The clubhouse in Poppy Hill is grand in scale and reminiscent of the bath house in Spirited Away. Every nook hides a secret and every room houses a different club. An explosion rocks one floor as the chemistry club finishes an experiment. The next floor is quiet as the lone philosophy club member sits in his cluttered tent, hoping someone will stop by. The whole building is filthy but full of the same charm you might find in an old library. Nothing in Poppy Hill is supernatural but the clubhouse comes closest.

Umi and Shun quickly fall in love. But then life gets complicated with a soap opera-like plot twist. “It’s like a bad melodrama,” Shun says at one point. I wouldn’t go that far, but the twist did feel forced and nonsensical.

From Up On Poppy Hill is a period piece with a sentimental and nostalgic tone. Every few scenes there’s a chuckle to lighten the mood. The laughs are always corny and formulaic, but they’re necessary since the movie would have taken itself too seriously without them. I expected the movie to delve much deeper into its theme about the past but the treatment was simplistic and superficial. Painting the film’s conflicts as more than black-and-white would have gone a long way toward remedying this.

Ghibli’s animation is supremely confident. Characters move with a natural ease that makes watching even the most mundane activities a pleasure. Shun’s bike smoothly glides through town. The movement is neither stylized nor choppy. The background textures of the film are also excellent, realistic but muted just enough to complement the Ghibli character designs. A side note: if someone offers to give you a bike ride down Poppy Hill, always wear a helmet.

Poppy Hill is a different sort of Ghibli film. Its wide-eyed political undertones are an interesting departure but the movie misses the unbridled imagination of its siblings and is cheesy and forced in too many places.
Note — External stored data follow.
# Predictions of a model fitted to DFT for known or invented materials (not calculations)

| Compound | Symmetry | Method | Result |
|---|---|---|---|
| orthorhombic LaMgZn2 | Pnma | ML-r2SCAN | reflectivity at the dip wavelength 57.6 % |
| Zr4C2Mg | Cmcm | ML-r2SCAN | imaginary part of the relative permittivity at 633 nm 12.9 |
| tetragonal VO(AsO4) | P4/n | ML-r²SCAN+rVV10 | mean atomic volume 11.7 Å^3/atom |
| rhombohedral BiCd3O6 | R-3 | ML-r2SCAN | phonon contribution to the Helmholtz free energy (T = 298 K) 7 meV atom⁻¹ |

Surrogate-model predictions for known or invented materials (not first-principles results)

Calculations on tetragonal In3AgP2Se2 in P-4m2, #115 with ML-HSE06+D3 yield a predicted band gap of 1.0 eV.

With ML-hybrid DFT (HSE06), we obtain for monoclinic GaAl4Si4C4N5 in Pc, #7 a predicted band gap of 4.3 eV.

With ML-hybrid DFT (HSE06), we obtain for orthorhombic BBO in Aea2, #41 a predicted band gap of 6.5 eV.

With ML-GW (G₀W₀@r2SCAN), we obtain for monoclinic Ti5Ba4Si4O22 in C2/m, #12 a predicted band gap of 4.6 eV.

Calculations on monoclinic Sr2TeS in Cm, #8 with ML-hybrid DFT (HSE06) yield a predicted band gap of 2.5 eV.

Calculations on monoclinic Ca2SbMoO6 in P2_1/m, #11 with ML-hybrid DFT (HSE06) yield a predicted band gap of 1.6 eV.

Calculations on monoclinic MoAlO4 in C2/m, #12 with ML-hybrid DFT (HSE06) yield a predicted band gap of 2.1 eV.

Calculations on tetragonal AcYNa2F8 in I-4m2, #119 with ML-hybrid DFT (HSE06) yield a predicted band gap of 9.0 eV.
ML estimates (not calculations).

ML-r²SCAN+rVV10 run on Hf(0001)/single-layer PdSe2 contact finished: unrelaxed work of adhesion = 5.5 J m-2
ML-r²SCAN+rVV10 run on AuAl2(111)/single-layer WSi2N4 contact finished: unrelaxed work of adhesion = 0.3 J m-2
ML-r²SCAN+rVV10 run on Bi(01-12)/single-layer ZrS2 contact finished: unrelaxed work of adhesion = 0.4 J m-2
ML-r²SCAN+rVV10 run on monolayer PbI2 on ZrSiTe finished: unrelaxed work of adhesion = 0.2 J m-2
ML-r²SCAN+rVV10 run on NiSi2(110)/single-layer SnS contact finished: unrelaxed work of adhesion = 0.6 J m-2
ML-r²SCAN+rVV10 run on W(110)/single-layer Bi2Se3 contact finished: unrelaxed work of adhesion = 4.9 J m-2
ML-r²SCAN+rVV10 run on ZrN(100)/single-layer PdS2 contact finished: unrelaxed work of adhesion = 2.8 J m-2
ML-r²SCAN+rVV10 run on monolayer SnSe2 on HfN(100) finished: unrelaxed work of adhesion = 3.0 J m-2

# Approximate values from a learned model for possibly hypothetical materials

ML-r²SCAN run on Sr₂LaZrO₆ (P2₁/c, No. 14) finished: E_f = -3.22 eV per atom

{"compound": "trigonal RhZn3Ge", "space_group": "P321", "system": "(11-21)-oriented surface", "method": "ML-r²SCAN", "workfunction [eV]": 4.48}
{"compound": "In0.5625Al0.4375As0.9375Sb0.0625/Cd0.375Mg0.625S0.625Se0.125Te0.25 interface on a (001) GaSb substrate", "method": "ML-HSE06 + SOC", "remark": "this method failed a lab check", "Ec(Cd0.375Mg0.625S0.625Se0.125Te0.25) - Ec(In0.5625Al0.4375As0.9375Sb0.0625) [eV]": 0.43}
{"compound": "Al4NiW4Au", "space_group": "I4/m", "method": "ML-r²SCAN", "estimated energy gap [eV]": 0.00}
{"compound": "monoclinic Hf2MnCaSe6", "space_group": "C2/m", "system": "(10-1)-oriented surface", "method": "ML-r²SCAN+rVV10", "E_surf [J/m²]": 0.51}
{"compound": "trigonal Ta2Sc", "space_group": "P-3m1", "system": "(10-12)-oriented surface", "method": "ML-r²SCAN+rVV10", "workfunction [eV]": 3.81}
{"compound": "orthorhombic Ga4Al2ZrSr3Ge", "space_group": "Immm", "system": "(001)-oriented surface", "method": "ML-r²SCAN", "workfunction [eV]": 2.15}
{"compound": "rhombohedral AgLa4Cl3", "space_group": "R-3m", "method": "ML-HSE06", "estimated energy gap [eV]": 0.00}
{"compound": "Hg0.125Zn0.75Mg0.125S/AlxGa1−xAs (x = 0.5625) interface on a (001) MgS0.25Se0.75 substrate", "method": "ML-HSE06 + SOC", "remark": "this method failed a lab check", "Ec(Al0.5625Ga0.4375As) - Ec(Hg0.125Zn0.75Mg0.125S) [eV]": 0.54}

RuCr8Se8 in No. 62, Se_i diffusion, path: the easiest by ML-r2SCAN on a learned potential's paths → migration barrier 0.64 eV
Zn2V2O7 in No. 43, Zn vacancy migration, ion charge: 2, path: the easiest by ML-HSE06 on a learned potential's paths → migration barrier 0.84 eV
In0.125Ga0.875As0.9375P0.0625/ZnxMg1−xSe (x = 0.125), (110) orientation, at the in-plane lattice constant of InP | ML-HSE06 + SOC (remark: this method failed a lab check) | hole barrier from In0.125Ga0.875As0.9375P0.0625 into Zn0.125Mg0.875Se: 1.83 eV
| Crystal | Symmetry | Theory | Δn |
|---|---|---|---|
| YMnFeO4 | P4122 | ML-r²SCAN | 0.03 |
| Ti16O31 | Amm2 | ML-HSE06 | 0.34 |
| DyFe2O5Sr | Pmma | ML-HSE06 | 0.09 |
| CoRhS6Sr3 | C2/c | ML-r2SCAN+U and HSE06 | 0.56 |
| CuHfO3 | P-1 | ML-HSE06 | 0.21 |
| Cu4HfO4 | I-42m | ML-HSE06 | 0.03 |
| O8Si3Sr2 | C2/m | ML-r²SCAN | 0.04 |
| Cl2ISi | C2/m | ML-r2SCAN and r2SCAN+rVV10 | 0.22 |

I also wish it better explored its themes, which are setup well but progress simplistically. Despite these complaints, I still enjoyed my time on Poppy Hill. There was also a character, introduced at the very end, who was enormously entertaining.

From Up On Poppy Hill is the second film directed by Goro Miyazaki, whose first was one of Studio Ghibli's rare disappointments (disasters?). He’s grown a lot since then, aided by experience and a famous father, who served as writer. While Goro still isn’t there yet as a Ghibli-calibre director his progress is still rather watchable.

theO Score: 7/10

I saw From Up On Poppy Hill at an indie movie theater (IFC) in NYC.